A new handshake for mini hard drives?

A consortium of companies wants to build on the progress of the Serial ATA hard drive interface in PCs by creating a similar offering for consumer electronics devices.

The companies, which include Intel, Hitachi Global Storage Technologies, Marvell Semiconductor, Seagate Technology and Toshiba America Information Systems, proposed on Thursday at Intel's Developer Forum in San Francisco the development of CE-ATA, a new drive interface for miniature hard drives. Such drives are often used to store data in handheld consumer electronics, including devices such as Apple Computer's iPod music player.

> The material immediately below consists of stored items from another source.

Q: What does DFT (r2SCAN) give for rhombohedral Ni$_{12}$BaP$_6$ (R$\bar{3}$m)?
A: The plasma energy is 2.24 eV, the r.m.s. Fermi speed is 1.93 ×10⁵ m/s, the interconnect figure of merit ρλ is 21.3 ×10⁻¹⁶ Ω m², the lowest free-carrier plasma energy is 2.13 eV, the largest principal plasma frequency is 2.30 eV and the product of bulk resistivity and mean free path (ρ$_{0λ}$) along the optimal axis is 20.5 ×10⁻¹⁶ Ω m².

Q: What does DFT (r2SCAN) give for trigonal Zr$_2$InBa$_3$O$_9$ (P$\bar{3}$m1)?
A: The plasma energy is 1.44 eV, the r.m.s. Fermi speed is 1.58 ×10⁵ m/s, the interconnect figure of merit ρλ is 40.1 ×10⁻¹⁶ Ω m², the lowest free-carrier plasma energy is 1.36 eV, the largest principal plasma frequency is 1.48 eV and the product of bulk resistivity and mean free path (ρ$_{0λ}$) along the optimal axis is 38.8 ×10⁻¹⁶ Ω m².

Task: estimate the DFT (r2SCAN) result for monoclinic PtPdCa$_3$ (P2$_1$/c).
Answer: plasma energy 2.13 eV, r.m.s. Fermi speed 3.44 ×10⁵ m/s, interconnect figure of merit ρλ 40.5 ×10⁻¹⁶ Ω m², lowest free-carrier plasma energy 1.98 eV, largest principal plasma frequency 2.21 eV and product of bulk resistivity and mean free path (ρ$_{0λ}$) along the optimal axis 37.7 ×10⁻¹⁶ Ω m²

Q: What does DFT (r2SCAN) give for orthorhombic InMgBa$_2$ (Imm2)?
A: The plasma energy is 2.82 eV, the r.m.s. Fermi speed is 4.76 ×10⁵ m/s, the interconnect figure of merit ρλ is 31.9 ×10⁻¹⁶ Ω m², the lowest free-carrier plasma energy is 1.78 eV, the largest principal plasma frequency is 3.90 eV and the product of bulk resistivity and mean free path (ρ$_{0λ}$) along the optimal axis is 19.0 ×10⁻¹⁶ Ω m².

Task: estimate the DFT (r2SCAN) result for monoclinic AuMg$_3$Sr (P2$_1$/m).
Answer: plasma energy 4.31 eV, r.m.s. Fermi speed 5.86 ×10⁵ m/s, interconnect figure of merit ρλ 17.1 ×10⁻¹⁶ Ω m², lowest free-carrier plasma energy 3.81 eV, largest principal plasma frequency 5.08 eV and product of bulk resistivity and mean free path (ρ$_{0λ}$) along the optimal axis 13.2 ×10⁻¹⁶ Ω m²

Task: estimate the DFT (r2SCAN) result for trigonal Ni$_6$CaB$_4$ (P$\bar{3}$m1).
Answer: plasma energy 3.26 eV, r.m.s. Fermi speed 3.07 ×10⁵ m/s, interconnect figure of merit ρλ 14.8 ×10⁻¹⁶ Ω m², lowest free-carrier plasma energy 3.00 eV, largest principal plasma frequency 3.38 eV and product of bulk resistivity and mean free path (ρ$_{0λ}$) along the optimal axis 13.9 ×10⁻¹⁶ Ω m²

Q: What does DFT (r2SCAN) give for tetragonal Ga$_5$Rh$_4$Nb (P4/mmm)?
A: The plasma energy is 3.80 eV, the r.m.s. Fermi speed is 5.10 ×10⁵ m/s, the interconnect figure of merit ρλ is 19.2 ×10⁻¹⁶ Ω m², the lowest free-carrier plasma energy is 3.26 eV, the largest principal plasma frequency is 4.04 eV and the product of bulk resistivity and mean free path (ρ$_{0λ}$) along the optimal axis is 16.1 ×10⁻¹⁶ Ω m².

Q: What does DFT (r2SCAN) give for Y3MgAu4 (R-3m)?
A: The plasma energy is 4.33 eV, the r.m.s. Fermi speed is 5.98 ×10⁵ m/s, the interconnect figure of merit ρλ is 16.8 ×10⁻¹⁶ Ω m², the lowest free-carrier plasma energy is 4.00 eV, the largest principal plasma frequency is 4.48 eV and the product of bulk resistivity and mean free path (ρ$_{0λ}$) along the optimal axis is 15.6 ×10⁻¹⁶ Ω m².

Q: What does DFT (r2SCAN) give for Y2PtSe (Cmcm)?
A: The plasma energy is 3.15 eV, the r.m.s. Fermi speed is 3.75 ×10⁵ m/s, the interconnect figure of merit ρλ is 21.3 ×10⁻¹⁶ Ω m², the lowest free-carrier plasma energy is 1.78 eV, the largest principal plasma frequency is 3.84 eV and the product of bulk resistivity and mean free path (ρ$_{0λ}$) along the optimal axis is 16.6 ×10⁻¹⁶ Ω m².

Q: What does r2SCAN+rVV10 give for monoclinic RuLa$_4$SeS$_2$ (P2/m)?
A: The plasma energy is 2.67 eV, the r.m.s. Fermi speed is 3.21 ×10⁵ m/s, the interconnect figure of merit ρλ is 24.4 ×10⁻¹⁶ Ω m², the lowest free-carrier plasma energy is 2.16 eV, the largest principal plasma frequency is 3.12 eV and the product of bulk resistivity and mean free path (ρ$_{0λ}$) along the optimal axis is 18.2 ×10⁻¹⁶ Ω m².

Task: estimate the DFT (r2SCAN) result for MgInGa2 (Pmmn).
Answer: plasma energy 8.43 eV, r.m.s. Fermi speed 12.0 ×10⁵ m/s, interconnect figure of merit ρλ 8.77 ×10⁻¹⁶ Ω m², lowest free-carrier plasma energy 7.75 eV, largest principal plasma frequency 9.02 eV and product of bulk resistivity and mean free path (ρ$_{0λ}$) along the optimal axis 8.01 ×10⁻¹⁶ Ω m²

Task: estimate the DFT (r2SCAN) result for cubic CoFeTaSc (F$\bar{4}$3m).
Answer: plasma energy 4.17 eV, r.m.s. Fermi speed 4.79 ×10⁵ m/s, interconnect figure of merit ρλ 13.9 ×10⁻¹⁶ Ω m² and spin polarization of the current 70 %

Task: estimate the DFT (r2SCAN) result for monoclinic Au$_6$Pd$_2$Y (C2/m).
Answer: plasma energy 5.21 eV, r.m.s. Fermi speed 8.29 ×10⁵ m/s, interconnect figure of merit ρλ 15.8 ×10⁻¹⁶ Ω m², lowest free-carrier plasma energy 4.57 eV, largest principal plasma frequency 5.50 eV and product of bulk resistivity and mean free path (ρ$_{0λ}$) along the optimal axis 14.0 ×10⁻¹⁶ Ω m²

Q: What does DFT (r2SCAN) give for HfCoNiPt (Pmmm)?
A: The plasma energy is 3.21 eV, the r.m.s. Fermi speed is 4.32 ×10⁵ m/s, the interconnect figure of merit ρλ is 26.2 ×10⁻¹⁶ Ω m², the lowest free-carrier plasma energy is 2.94 eV, the largest principal plasma frequency is 3.53 eV and the product of bulk resistivity and mean free path (ρ$_{0λ}$) along the optimal axis is 21.8 ×10⁻¹⁶ Ω m².

Task: estimate the DFT (r2SCAN) result for Nb2NiAu (P4/mmm).
Answer: plasma energy 5.81 eV, r.m.s. Fermi speed 5.47 ×10⁵ m/s, interconnect figure of merit ρλ 8.82 ×10⁻¹⁶ Ω m², lowest free-carrier plasma energy 4.84 eV, largest principal plasma frequency 6.24 eV and product of bulk resistivity and mean free path (ρ$_{0λ}$) along the optimal axis 7.39 ×10⁻¹⁶ Ω m²

Task: estimate the DFT (r2SCAN) result for tetragonal SnPd$_3$Ca$_2$Ge$_4$ (P$\bar{4}$m2).
Answer: plasma energy 4.32 eV, r.m.s. Fermi speed 6.47 ×10⁵ m/s, interconnect figure of merit ρλ 18.0 ×10⁻¹⁶ Ω m², lowest free-carrier plasma energy 3.41 eV, largest principal plasma frequency 4.72 eV and product of bulk resistivity and mean free path (ρ$_{0λ}$) along the optimal axis 15.8 ×10⁻¹⁶ Ω m²

Task: estimate the DFT (r2SCAN) result for tetragonal PdIrSc$_2$ (P4/mmm).
Answer: plasma energy 5.27 eV, r.m.s. Fermi speed 6.21 ×10⁵ m/s, interconnect figure of merit ρλ 12.0 ×10⁻¹⁶ Ω m², lowest free-carrier plasma energy 4.35 eV, largest principal plasma frequency 6.74 eV and product of bulk resistivity and mean free path (ρ$_{0λ}$) along the optimal axis 8.13 ×10⁻¹⁶ Ω m²

Q: What does DFT (r2SCAN) give for hexagonal Mn$_2$MgC (P6$_3$/mmc)?
A: The plasma energy is 2.82 eV, the r.m.s. Fermi speed is 2.97 ×10⁵ m/s, the interconnect figure of merit ρλ is 20.1 ×10⁻¹⁶ Ω m², the lowest free-carrier plasma energy is 1.44 eV, the largest principal plasma frequency is 3.31 eV and the product of bulk resistivity and mean free path (ρ$_{0λ}$) along the optimal axis is 15.3 ×10⁻¹⁶ Ω m².

Task: estimate the DFT (r2SCAN) result for hexagonal PdNi$_3$LaB (P6/mmm).
Answer: plasma energy 3.55 eV, r.m.s. Fermi speed 3.98 ×10⁵ m/s, interconnect figure of merit ρλ 16.9 ×10⁻¹⁶ Ω m², lowest free-carrier plasma energy 2.46 eV, largest principal plasma frequency 5.07 eV and product of bulk resistivity and mean free path (ρ$_{0λ}$) along the optimal axis 9.21 ×10⁻¹⁶ Ω m²

Q: What does DFT (r2SCAN) give for tetragonal IrBaN (P4$_2$/mmc)?
A: The plasma energy is 5.08 eV, the r.m.s. Fermi speed is 7.82 ×10⁵ m/s, the interconnect figure of merit ρλ is 15.8 ×10⁻¹⁶ Ω m², the lowest free-carrier plasma energy is 2.16 eV, the largest principal plasma frequency is 6.03 eV and the product of bulk resistivity and mean free path (ρ$_{0λ}$) along the optimal axis is 11.6 ×10⁻¹⁶ Ω m².

Q: What does DFT (r2SCAN) give for orthorhombic Au$_6$Cu$_5$Pd (Cmmm)?
A: The plasma energy is 6.94 eV, the r.m.s. Fermi speed is 9.77 ×10⁵ m/s, the interconnect figure of merit ρλ is 10.5 ×10⁻¹⁶ Ω m², the lowest free-carrier plasma energy is 6.92 eV, the largest principal plasma frequency is 6.98 eV and the product of bulk resistivity and mean free path (ρ$_{0λ}$) along the optimal axis is 10.1 ×10⁻¹⁶ Ω m².

Task: estimate the DFT (r2SCAN) result for tetragonal Pt$_2$CoV (P4/mmm).
Answer: plasma energy 4.46 eV, r.m.s. Fermi speed 3.90 ×10⁵ m/s, interconnect figure of merit ρλ 10.6 ×10⁻¹⁶ Ω m², lowest free-carrier plasma energy 4.14 eV, largest principal plasma frequency 4.61 eV and product of bulk resistivity and mean free path (ρ$_{0λ}$) along the optimal axis 10.3 ×10⁻¹⁶ Ω m²

Task: estimate the DFT (r2SCAN) result for tetragonal Zn$_2$PtIrCo$_2$Ti$_2$ (P$\bar{4}$m2).
Answer: plasma energy 3.45 eV, r.m.s. Fermi speed 4.54 ×10⁵ m/s, interconnect figure of merit ρλ 19.8 ×10⁻¹⁶ Ω m², lowest free-carrier plasma energy 3.41 eV, largest principal plasma frequency 3.53 eV and product of bulk resistivity and mean free path (ρ$_{0λ}$) along the optimal axis 19.5 ×10⁻¹⁶ Ω m²

Task: estimate the DFT (r2SCAN) result for La5Zn2Bi (I4/mcm).
Answer: plasma energy 1.91 eV, r.m.s. Fermi speed 2.43 ×10⁵ m/s, interconnect figure of merit ρλ 35.3 ×10⁻¹⁶ Ω m², lowest free-carrier plasma energy 1.68 eV, largest principal plasma frequency 2.30 eV and product of bulk resistivity and mean free path (ρ$_{0λ}$) along the optimal axis 26.8 ×10⁻¹⁶ Ω m²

Samsung also built one into its SPH-V5400 cellular phone recently.

The CE-ATA interface involves creating a new way to address the major concerns of consumer electronics manufacturers -- things including the cost, size and power consumption of devices -- potentially helping gadget makers create sleeker battery-powered handheld devices for consumers.

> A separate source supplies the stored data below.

At the rev-vdW-DF2//r2SCAN+rVV10 level, tricarbonyl(1,3-cyclohexadiene)ruthenium adsorbed on a full inhibitor layer of acetylacetone (enol) (bound by Hacac → C5H7O2* + ½ H2; 2.5 per nm²), less one molecule per cell, on Ru(0001) (clean surface) (1.57 nm² surface unit cell) (remark: not checked against measurements) shows a molecular ΔE_ads (negative for binding) of -2.61 eV.
According to rev-vdW-DF2//r2SCAN+rVV10, MoCl5 adsorbed on a full inhibitor layer of pinacolborane (bound by HBpin + H* → BC6H12O2* + H2; 2.8 per nm²), less one molecule per cell, on amorphous SiO₂ with 4.1 OH/nm² (1.45 nm² surface unit cell) (remark: not checked against measurements; one patch of a glass that a learned potential made; the slab has a lower form) has a molecular ΔE_ads (negative for binding) of -0.66 eV.
At the rev-vdW-DF2//r2SCAN+rVV10 level, methoxo(methyl)bis(methylcyclopentadienyl)hafnium adsorbed on amorphous MoO₃ surface bearing 4.1 OH groups per square nanometer, a model of the native oxide on Mo metal (1.46 nm² surface unit cell) (remark: not checked against measurements; a lower, reacted state exists; an electron probably moves on adsorption; one patch of a glass that a learned potential made) shows a molecular ΔE_ads (negative for binding) of -0.96 eV.
At the optB88-vdW//r2SCAN+rVV10 level, isopropoxodimethylaluminium adsorbed on W(110) (clean surface) (1.13 nm² surface unit cell) (remark: not checked against measurements) shows a molecular ΔE_ads (negative for binding) of -2.58 eV.
According to r2SCAN+rVV10, tricarbonyl(trimethylenemethane)ruthenium adsorbed on a full inhibitor layer of trimethoxy(propyl)silane (bound by Si(nPr)(OMe)3 + H* → SiC5H13O2* + CH4O; 2.5 per nm²) on amorphous HfO₂ with 6.7 OH/nm² (1.19 nm² surface unit cell) (remark: not checked against measurements; one patch of a glass that a learned potential made) has a molecular ΔE_ads (negative for binding) of -0.54 eV.
According to r2SCAN+rVV10, pivalic acid adsorbed on amorphous Al₂O₃ with 7.2 OH/nm² (1.11 nm² surface unit cell) (remark: not checked against measurements; includes a surface proton's move; one patch of a glass that a learned potential made; the slab has a lower form) has a molecular ΔE_ads (negative for binding) of -1.61 eV.
At the RPBE//r2SCAN+rVV10 level, butyltrihydroxysilane adsorbed on bare TiN(100) (1.16 nm² cell) (remark: not checked against measurements) shows a molecular ΔE_ads (negative for binding) of 0.21 eV.
According to r2SCAN+rVV10, RuO4 adsorbed on a full inhibitor layer of CF3COOH (bound by CF3COOH + NH2* → C2O2F3* + NH3; 3.4 per nm²), less one molecule per cell, on amorphous Si₃N₄ surface with 4.3 NH₂ nm⁻² and 4.3 NH nm⁻² (1.16 nm² surface unit cell) (remark: not checked against measurements; one patch of a glass that a learned potential made; the slab has a lower form) has a molecular ΔE_ads (negative for binding) of -0.61 eV.
At the optB88-vdW//r2SCAN+rVV10 level, MoCl5 adsorbed on hydroxylated m-ZrO₂(-111) with 4.5 × 10¹⁴ bridging OH/cm² (1.33 nm² surface unit cell) (remark: not checked against measurements; includes a rearrangement of the surface) shows a molecular ΔE_ads (negative for binding) of -3.00 eV.
According to r2SCAN+rVV10, methanesulfonic acid adsorbed on Cu(111) (clean surface) (0.88 nm² surface unit cell) has a molecular ΔE_ads (negative for binding) of -0.71 eV.
At the optB88-vdW//r2SCAN+rVV10 level, H2 adsorbed on N-MoCl₄* on AlN(0001) (surface Al terminated by 75% NH₂ and 25% NH₃), formed by reaction of MoCl₅ with N-H* and elimination of HCl (1.00 nm² surface unit cell) (remark: not checked against measurements; the polar slab has an unscreened field; the precursor's own reaction is doubtful) shows a molecular ΔE_ads (negative for binding) of -0.02 eV.
At the rev-vdW-DF2//r2SCAN+rVV10 level, MoO2Cl2 adsorbed on a full inhibitor layer of trimethoxy(propyl)silane (bound by Si(nPr)(OMe)3 → SiC6H15O3* + ½ H2; 1.8 per nm²), less one molecule per cell, on bare Pt(111) (1.67 nm² cell) (remark: not checked against measurements) shows a molecular ΔE_ads (negative for binding) of -1.50 eV.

The proposed specification will be conceptually similar to the Serial ATA interface for PC and server hard drives, which has become more widely used over the last year. That means CE-ATA will replace parallel interfaces and the familiar ribbon-like cables with a serial connection that uses much smaller, thin cables and connectors with fewer pins, which the companies say will help cut power consumption and cost. But CE-ATA will be developed separately with handhelds and CE devices in mind, meaning it won't necessarily match the bandwidth provided by Serial ATA, said Knut Grimsrud, Intel's principal engineer for CE-ATA.

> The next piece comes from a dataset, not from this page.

ScICl (space group P1), +0.75% biaxial strain in the (001) plane by r²SCAN+D3(BJ) → total energy per atom referenced to zero strain 0.532 meV per atom, average in-plane normal stress (+ tensile, − compressive) 0.532 GPa
M'-lutetium tantalate, (010)-plane biaxial strain: -0.75% by PET-MAD-S 1.6+D3(BJ) (machine-learned potential) → total energy per atom referenced to zero strain 1.504 meV per atom, average in-plane normal stress (+ tensile, − compressive) -2.786 GPa
K2AuCuSe2 (space group C2/m), (010)-plane biaxial strain: -1.5% by MACE-MPA-0 (machine-learned potential) → total energy per atom referenced to zero strain 2.287 meV per atom, average in-plane normal stress (+ tensile, − compressive) -0.776 GPa
Pt6AgAu (space group P4/mmm), (001)-plane biaxial strain: -3% by GGA-PBEsol (remark: doubtful) → total energy per atom referenced to zero strain 23.36 meV per atom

Serial ATA-like performance in a music player would just be "overkill," Grimsrud said. Instead, the consortium's "purpose is to design a new drive interface tailored to the consumer electronics and handheld gadget segment."

John Monroe, analyst at researcher Gartner, called the CE-ATA effort a "good initiative." The proposed specification could reduce drives' emphasis on correcting errors, which matters much more for banking applications than for serving up video pixels, Monroe said. An industry-wide standards effort also is preferable to different companies arriving at idiosyncratic interfaces, according to Monroe. That route leads to "stupid DVD wars," he said, referring to the format battles over types of recordable DVDs.

The CE-ATA consortium expects to complete a specification for the interface during the first half of 2005. Thus, products supporting the newly minted interface could be available as little as a few months later, the consortium said in a statement.

Serial ATA growing up
Though miniature hard drives appear to be heading for an interface makeover, the body responsible for the development of Serial ATA interfaces has itself already received one. The Serial ATA International Organization, a new governing body for Serial ATA, announced Thursday, replaces the all-volunteer Serial ATA Working Group.